Mrs. Cline, my elementary school Sunday School teacher, once told us a story about how priests would enter the Holy of Holies deep in the center of the Temple.
Only one could enter, she told us, and he must be perfect and purified. There was a specific ritual which must be carried out to make sure any sin was washed away. He would then tie a rope around his waste and enter the holiest part of God’s house.
The rope was so that his body could be removed if he displeased God while within that place. His fellow priests would be able to pull him out and bury him, since no one else would be able to go into that place.
I remember being horrified and in total awe at the same time.
I wondered what kind of courage it would take to be willing to go into that room. I wondered if people wanted the honor, or if it was like drawing a short straw. I wondered if I would ever be able to walk into that room, and I pondered all the ways in which I imagined I must displease God.
And I felt woefully inadequate.
Fortunately, Mrs. Cline never ended her lessons without pointing us toward a hope in Christ, so I left the class that day with a deep sense of relief that the standards those ancient priests had to live into were a thing of the past and that we had a more realistic, achievable goal set before us.
Of course, back then, I didn’t know I would grow up to be a “priest”.
The first time I stood in the sanctuary of a church, knowing that a few hours from that moment I would be overseeing the sacrament of communion, I remembered Mrs. Cline’s story of the Holy of Holies and, for a moment, felt that old horror wash over me.

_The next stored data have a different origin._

DFT results

Crystal & Symmetry & System & Theory & Remark & Result & experiment \\
\hline
MoCr4Al & F-43m & - & DFT (LDA) & - & volume 12.2 Å^3/atom & - \\
Mn4P2O9 & Pnma & - & r2SCAN+rVV10 & - & net magnetization 1.33 μB/atom & - \\
Pb₃S₂Te & P3̄m1 & ordered, space group P3̄m1, 17% unlike pairs & MACE-MPA-0 (machine-learned potential) & - & enthalpy of formation -0.49 eV per atom & - \\
W₂Se & C2/m & - & GFN1-xTB (tight binding) & - & volume 18.9 Å^3/atom & - \\
NaLaTi₂O₆ & P4/mmm & - & PET-OMAD-S (machine-learned potential) & - & volume 11.6 Å^3/atom & - \\
In₆AlSb₇ & R3m & - & PET-OMAD-S (machine-learned potential) & - & volume 33.8 Å^3/atom & - \\
Mo2Re2S7Se & P3m1 & at 0.5 GPa & r2SCAN+D3(BJ) & - & cell length a 3.206 Å; c 24.21 Å; calculated density 6.687 g/cc; average nearest-neighbor distance 2.401 Å; minimum distance from Re to its nearest neighbors 2.374 Å; longest Re–X distance (X = first-shell neighbor) 2.389 Å & - \\
Nb3C4 & Immm & - & RPA@r2SCAN & - & enthalpy of formation 0.24 eV per atom & - \\
La2MnPd3P4 & P-4m2 & - & DFT (PBEsol) & not the ground state & lowest optical phonon frequency at Γ (imaginary shown as negative) 77.33 cm^-1 & - \\
Co₇Al₂ & P3̄m1 & - & PET-OMat-S (machine-learned potential) & - & volume 11.4 Å^3/atom & - \\
Ag₇Zr₆F₃₁ & R3̄ & +0.5% [112̄0] uniaxial strain & PET-OMat-S (machine-learned potential) & - & volume 13.1 Å^3/atom & unstrained Ag7Zr6F31 (R-3): volume 12.61 Å³/atom (diffraction) \\
LaAlSe2 & Cm & at 6 GPa & GW (G0W0@r2SCAN) & - & median optical transition energy E_med 4.570 eV & - \\
Ti₄CrMoPt₂ & P4/mmm & keeping the Ti₄CrMoCo₂ lattice & MS-B86bl & doubtful: the cells may be in different spin or electronic states, so their differences needn't come from the stated change & D(E) averaged from about 0.2 eV below to about 0.2 eV above E_F 0.625 states/eV per atom & - \\
Ru₅Co₃ & Im3̄m & - & DFT (PBEsol) & doubtful & lowest optical phonon frequency at Γ (imaginary shown as negative) -226.1 cm^-1 & - \\
ordered AlP₀.₂As₀.₆Sb₀.₂ & C2 & ordered, space group C2, 50% unlike pairs & DFT (r2SCAN) & - & enthalpy of formation -0.55 eV per atom & - \\
NiFe & P4₂/mmc & starting symmetry: Pmmm & DFT (r2SCAN) & - & volume 11.2 Å^3/atom & NiFe (P4/mmm): volume 11.49 Å³/atom (diffraction) \\
KScIn₂Br₆ & R3 & under an applied pressure of 6 GPa & evGW@r2SCAN & - & calculated lowest direct bandgap 4.574 eV & - \\
C₂H₉N₁₁O₈ & C2/c & under an applied pressure of 1 GPa & rVV10 & doubtful: two programs disagree under rVV10 & average electron effective mass 5.28 m₀ & - \\
C₄H₆S₄ & P2₁/c & - & HSE06+D3(BJ) & - & calculated E_gap 1.85 eV & - \\
Ta3V2Mo4 & P-3m1 & - & DFT (r2SCAN) & - & volume 15.8 Å^3/atom & - \\
Ti₇Sn₄ & R3̄m & - & MACE-MPA-0 (machine-learned potential) & - & Hill shear modulus 25.61 GPa; Hill Young's modulus E_H 70.97 GPa; second-order elastic constant C11 151.8 GPa; second-order elastic constant C12 83.52 GPa; second-order elastic constant C13 58.92 GPa; second-order elastic constant C33 228.8 GPa & - \\
Co₄NiPt₄Cu & Cm & under an applied pressure of 3 GPa & DFT (r2SCAN) & - & net magnetization 1.00 μB/atom & - \\
Ir₂Ag₃ & R3̄m & - & SevenNet-l3i5 (machine-learned potential) & - & incompressibility 152 GPa & - \\
Fe₇Pt & I4/mmm & - & vdW-DF2 & - & volume 13.2 Å^3/atom & - \\
LaCu₂BiO₂Te₂ & Cmm2 & Cmm2-ordered & DFT (PBEsol) & doubtful: it relaxed to a cell whose proportions differ from the given one's by over 8% & volume 19.3 Å^3/atom & - \\
MnP₂ & P6/mmm & - & DFT (LDA) & not the ground state & net magnetization 0.00 μB/atom & - \\
CoOF & P4₁2₁2 & FM configuration & mTASK & - & max. atomic spin moment m_s 3.225 μ_B & - \\
PtSi₂ & Pnnm & - & rev-vdW-DF2 & - & Debye temperature from elastic wave velocities 383.3 K & - \\
NaMgSbI₆ & P312 & - & DFT (r2SCAN) & without LO-TO splitting & highest-frequency Γ mode without LO–TO splitting 207 cm^-1 & - \\
Pd₄In₃ & R3̄ & - & DFT (r2SCAN) & - & cell length a 12.17 Å; c 5.614 Å; calculated density 10.66 g/cc; average nearest-neighbor distance 2.740 Å & - \\
RbVCl₆ & C2/m & - & PET-OMat-S (machine-learned potential) & doubtful: it relaxed to a cell whose proportions differ from the given one's by over 8% & enthalpy of formation -1.44 eV per atom & - \\
Ag3Cd2AsO6 & C2/m & - & DFT (LDA) & - & D(E) averaged from about 0.4 eV below to about 0.4 eV above E_F 0.179 states/eV per atom & - \\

Then my eyes fell on the cross and I remembered that the old curtain had been torn in two and that the Holy of Holies spilled out into our world, where we had been forgiven of our sins and given the chance to stand in a divine place we couldn’t claim for our own.

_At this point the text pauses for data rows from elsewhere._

Computed values

| Crystal | Symmetry | System | Method | Remark | Formation enthalpy [eV] |
|---|---|---|---|---|---|
| Ga3AlN2As2 | Cmm2 | neutral Al vacancy, 32-atom cell, from the pure elements | RPBE | doubtful: it includes the strain energy of another functional's geometry | 1.79 |
| Pd<sub>6</sub>GeSi<sub>2</sub> | P3, No. 143 | neutral silicon-on-palladium antisite defect (Si<sub>Pd</sub>) (11-fold site), 27-atom supercell, elemental reference states | PET-MAD-S 1.6 (machine-learned potential) | - | 1.78 |
| RhCoAl<sub>2</sub> | P4/mmm, No. 123 | neutral aluminum-site vacancy (V<sub>Al</sub>), 32-atom supercell, elemental reference states | DFT-PBE | - | 2.84 |
| CaPbTi2O6 | Pmm2 | neutral O vacancy (site 4 of 4), 30-atom cell, from the pure elements | MACE-MPA-0 (machine-learned potential) | doubtful: it relaxed to a cell whose proportions differ from the given one's by over 8% | 4.96 |
| theta-aluminum oxide | - | neutral aluminum-site vacancy (V<sub>Al</sub>) (6-fold site), 30-atom supercell, Al-rich conditions | DFT-PBE | - | 12.18 |
| ordered Sn<sub>0.5</sub>Si<sub>0.5</sub>O<sub>2</sub> | C222<sub>1</sub>, No. 20 | neutral copper interstitial defect (Cu<sub>i</sub>), 24-atom supercell, elemental reference states | revTPSS | doubtful: it includes the strain energy of another functional's geometry | 2.05 |
| LiSnCl3 | R3c | neutral Li interstitial, 30-atom cell, from the pure elements | DFT-PBEsol | doubtful: it includes the strain energy of another functional's geometry | -0.64 |
| 2H-silicon carbide | - | neutral carbon-site vacancy (V<sub>C</sub>), 36-atom supercell, Si-rich conditions | PBE+D3(BJ) | doubtful: it includes the strain energy of another functional's geometry | 4.53 |
| YSc<sub>2</sub>N<sub>3</sub> | P4/mmm, No. 123 | neutral nitrogen-site vacancy (V<sub>N</sub>) (next to 6 Sc), 48-atom supercell, elemental reference states | DFT (LDA) | - | 3.77 |
| alpha-tungsten disilicide | - | neutral silicon-site vacancy (V<sub>Si</sub>), 27-atom supercell, Si-rich conditions | DFT-PBE | doubtful: it includes the strain energy of another functional's geometry | 2.50 |
| 1T-titanium(IV) sulfide | P-3m1, No. 164 | neutral sulfur self-interstitial (S<sub>i</sub>), +1% biaxial (0001) strain, 27-atom supercell, Ti-rich conditions | rev-vdW-DF2 | - | 3.87 |
| silver diphosphide | P2<sub>1</sub>/c, No. 14 | neutral hydrogen interstitial defect (H<sub>i</sub>), 24-atom supercell, elemental reference states | DFT-PBEsol | - | 1.23 |
| ordered Mg<sub>0.25</sub>Zn<sub>0.75</sub>O | Pm, No. 6 | neutral oxygen self-interstitial (O<sub>i</sub>), 32-atom supercell, elemental reference states | PBE+D3 | doubtful: it includes the strain energy of another functional's geometry | 1.49 |
| thortveitite-type yttrium pyrosilicate | - | neutral yttrium-site vacancy (V<sub>Y</sub>), 33-atom supercell, elemental reference states | BLYP | doubtful: it includes the strain energy of another functional's geometry | 14.62 |
| Li<sub>7</sub>SbO<sub>6</sub> | R3, No. 146 | neutral lithium-site vacancy (V<sub>Li</sub>) (site 3 of 3), 28-atom supercell, elemental reference states | PET-OMat-S+D3(BJ) (machine-learned potential) | - | 4.03 |
| ordered HgS<sub>0.5</sub>Te<sub>0.5</sub> | P6<sub>3</sub>mc, No. 186 | neutral mercury-site vacancy (V<sub>Hg</sub>) (next to 1 S and 3 Te), 32-atom supercell, elemental reference states | DFT-PBEsol | - | 1.01 |
| LiCrAsBr | P3m1, No. 156 | neutral chromium-on-lithium antisite defect (Cr<sub>Li</sub>), 36-atom supercell, elemental reference states | DFT-PBE | - | 2.27 |
| L12 TaIr3 | Pm-3m | neutral Ta vacancy, 32-atom cell, Ir-rich | DFT-PBEsol | - | 2.58 |
| NbWTe₄ | P-6m2, No. 187 | neutral vacancy on the Te sublattice (next to 3 W), 24-atom host supercell, chemical potentials taken from the elemental phases | MACE-MPA-0 (machine-learned potential) | doubtful: it includes the strain energy of another functional's geometry | 2.42 |
| CaCN2 | R-3m | neutral C vacancy, 52-atom cell, from the pure elements | DFT-PBE | doubtful: it includes the strain energy of another functional's geometry | 2.79 |
| Y<sub>2</sub>ScGaN<sub>4</sub> | R3m, No. 160 | neutral oxygen interstitial defect (O<sub>i</sub>), 32-atom supercell, elemental reference states | r2SCAN+D3(BJ) | doubtful: it includes the strain energy of another functional's geometry | -0.04 |
| C15 SrRh<sub>2</sub> | - | neutral strontium-site vacancy (V<sub>Sr</sub>), 24-atom supercell, Sr-rich conditions | r2SCAN+rVV10 | doubtful: it includes the strain energy of another functional's geometry | 3.17 |
| gamma-germanium(IV) nitride | - | neutral germanium-site vacancy (V<sub>Ge</sub>) (4-fold site), 28-atom supercell, Ge-rich conditions | DFT-PBEsol | - | 8.23 |
| Cu<sub>2</sub>SnBi | P-6m2, No. 187 | neutral bismuth-on-copper antisite defect (Bi<sub>Cu</sub>), 32-atom supercell, elemental reference states | DFT-PBEsol | - | 1.46 |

To this day, when I pull the cloth away from the bread and juice, I stand in awe of the work Christ has done in me and in so many others.
Had you been a priest in ancient Israel, do you think you would ever have had the right to enter the Holy of Holies? What are the sins you perceive in yourself that prevent you from entering into the presence of God? How has Christ given you the chance to stand in the place of the Divine?